While GoFundMe has ramped up its efforts against conservatives in recent years, the practice tracks back to the site’s early days.
In April 2015, The Daily Signal reported a pair of stories about bakers Aaron and Melissa Klein and florist Barronelle Stutzman, who had their GoFundMe campaigns stripped from the platform after they refused to provide service for gay weddings. The Kleins’ story is notable insofar as it ushered in a change in policy directly responsible for today’s problems.
Prior to the Kleins, GoFundMe’s terms of service prohibited “campaigns in defense of formal charges of heinous crimes, including violent, hateful, or sexual acts.” After they removed the Kleins’ page, the terms were updated to include “discriminatory acts.”
To the leftists in charge at GoFundMe, anything contrary to their narrative can be construed as “hateful” or “discriminatory,” and therefore, ripe for takedown.

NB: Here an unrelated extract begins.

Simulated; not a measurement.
{"series": "Loss of F from SnFₙH₄₋ₙ as a radical, in the gas", "what_changes": "the number of F ligands, n", "about": "These values are gathered from the members' own records, and the series may have further members that aren't given here. A pair of members is compared in the methods that have both. The methods disagree on it if two put it in opposite orders, each by more than any stated margin, and it's otherwise too close to tell if one is within that margin. Signs are counted likewise. A percentage is null where the mean size is within the margin. Agreement between methods doesn't show that they're right.", "quantities": [{"quantity": "the reaction's enthalpy at 298 K, in kJ/mol", "methods_and_checks": ["Single points, in Gaussian bases, on PBE0-D3(BJ) structures, with shared vibrational and spin–orbit terms. CCSD(T) is in a triple-zeta basis, with MP2's correction to quadruple zeta. A member may never have been made. The check that follows covers only the members that are marked as within it. On 36 measured main-group bond enthalpies (nearly all to H, halogens or alkyls, and none of them to Ga or In), ωB97M-V is off by a mean of 10 kJ/mol (3.1%), and passes the marks that were set beforehand."], "members": [{"member": "SnH3F", "note": "It's within the check.", "ωB97M-V": 489.4, "PBE0-D3(BJ)": 476.5, "r²SCAN-D4": 485.3, "ωB97M(2)": 490.8, "CCSD(T)": 487.9}, {"member": "SnH2F2", "note": "It's within the check.", "ωB97M-V": 492.1, "PBE0-D3(BJ)": 478.9, "r²SCAN-D4": 487.9, "ωB97M(2)": 495.0, "CCSD(T)": 494.0}, {"member": "SnF4", "note": "It's within the check.", "ωB97M-V": 442.3, "PBE0-D3(BJ)": 429.2, "r²SCAN-D4": 437.6, "ωB97M(2)": 446.4, "CCSD(T)": 450.0}], "agreement": {"margin": 4.0, "all methods": {"on_each_member's_sign": {"agree": 3, "disagree": 0}, "on_each_pair's_order": {"agree": 2, "disagree": 0, "too_close_to_tell": 1}}, "PBE0-D3(BJ) against ωB97M-V": {"on_each_member's_sign": {"agree": 3, "disagree": 0}, "on_each_pair's_order": {"agree": 2, "disagree": 0, "too_close_to_tell": 1}, "mean_difference": -13.1, "mean_absolute_difference_as_percent_of_the_mean_size": 2.8, "mean_absolute_difference_in_changes_between_members_as_percent_of_their_mean_size": 0.6}, "r²SCAN-D4 against ωB97M-V": {"on_each_member's_sign": {"agree": 3, "disagree": 0}, "on_each_pair's_order": {"agree": 2, "disagree": 0, "too_close_to_tell": 1}, "mean_difference": -4.33, "mean_absolute_difference_as_percent_of_the_mean_size": 0.9, "mean_absolute_difference_in_changes_between_members_as_percent_of_their_mean_size": 1.2}, "ωB97M(2) against ωB97M-V": {"on_each_member's_sign": {"agree": 3, "disagree": 0}, "on_each_pair's_order": {"agree": 2, "disagree": 0, "too_close_to_tell": 1}, "mean_difference": 2.8, "mean_absolute_difference_as_percent_of_the_mean_size": 0.6, "mean_absolute_difference_in_changes_between_members_as_percent_of_their_mean_size": 5.4}, "CCSD(T) against ωB97M-V": {"on_each_member's_sign": {"agree": 3, "disagree": 0}, "on_each_pair's_order": {"agree": 2, "disagree": 0, "too_close_to_tell": 1}, "mean_difference": 2.7, "mean_absolute_difference_as_percent_of_the_mean_size": 0.8, "mean_absolute_difference_in_changes_between_members_as_percent_of_their_mean_size": 18.5}}}, {"quantity": "the length of the bond that breaks, in Å", "methods_and_checks": ["Relaxed in PBE0-D3(BJ), in the DFT code. On 33 measured gas-phase bond lengths, PBE0-D3(BJ) is off by a mean of 0.009 Å (0.5%), and passes the marks that were set beforehand."], "members": [{"member": "SnH3F", "PBE0-D3(BJ)": 1.928}, {"member": "SnH2F2", "PBE0-D3(BJ)": 1.911}, {"member": "SnF4", "PBE0-D3(BJ)": 1.879}]}]}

GoFundMe’s bias in deciding what stays and what goes on its platform becomes even more evident when one looks at the types of violent leftist content that’s allowed to remain.
Numerous funding campaigns for violent Antifa and Black Lives Matter rioters have been allowed to remain up on the site while conservatives who have done nothing “wrong” except go against leftist dogma are frequently deleted.
The double standard employed by platforms like GoFundMe over what is acceptable is dangerous. American democracy cannot survive a system where only one political ideology can support causes it likes.
Thankfully, however, there are burgeoning alternatives. As of this writing, the Canadian truckers have raised more than $6 million on the Christian crowdfunding site GiveSendGo. While it would be preferable if GoFundMe would drop its ideological bias and accept donations to non-leftist causes, in the meantime conservatives should financially support causes they agree with through whatever means necessary.
The left might try and stop us, but we’ll just keep on truckin’.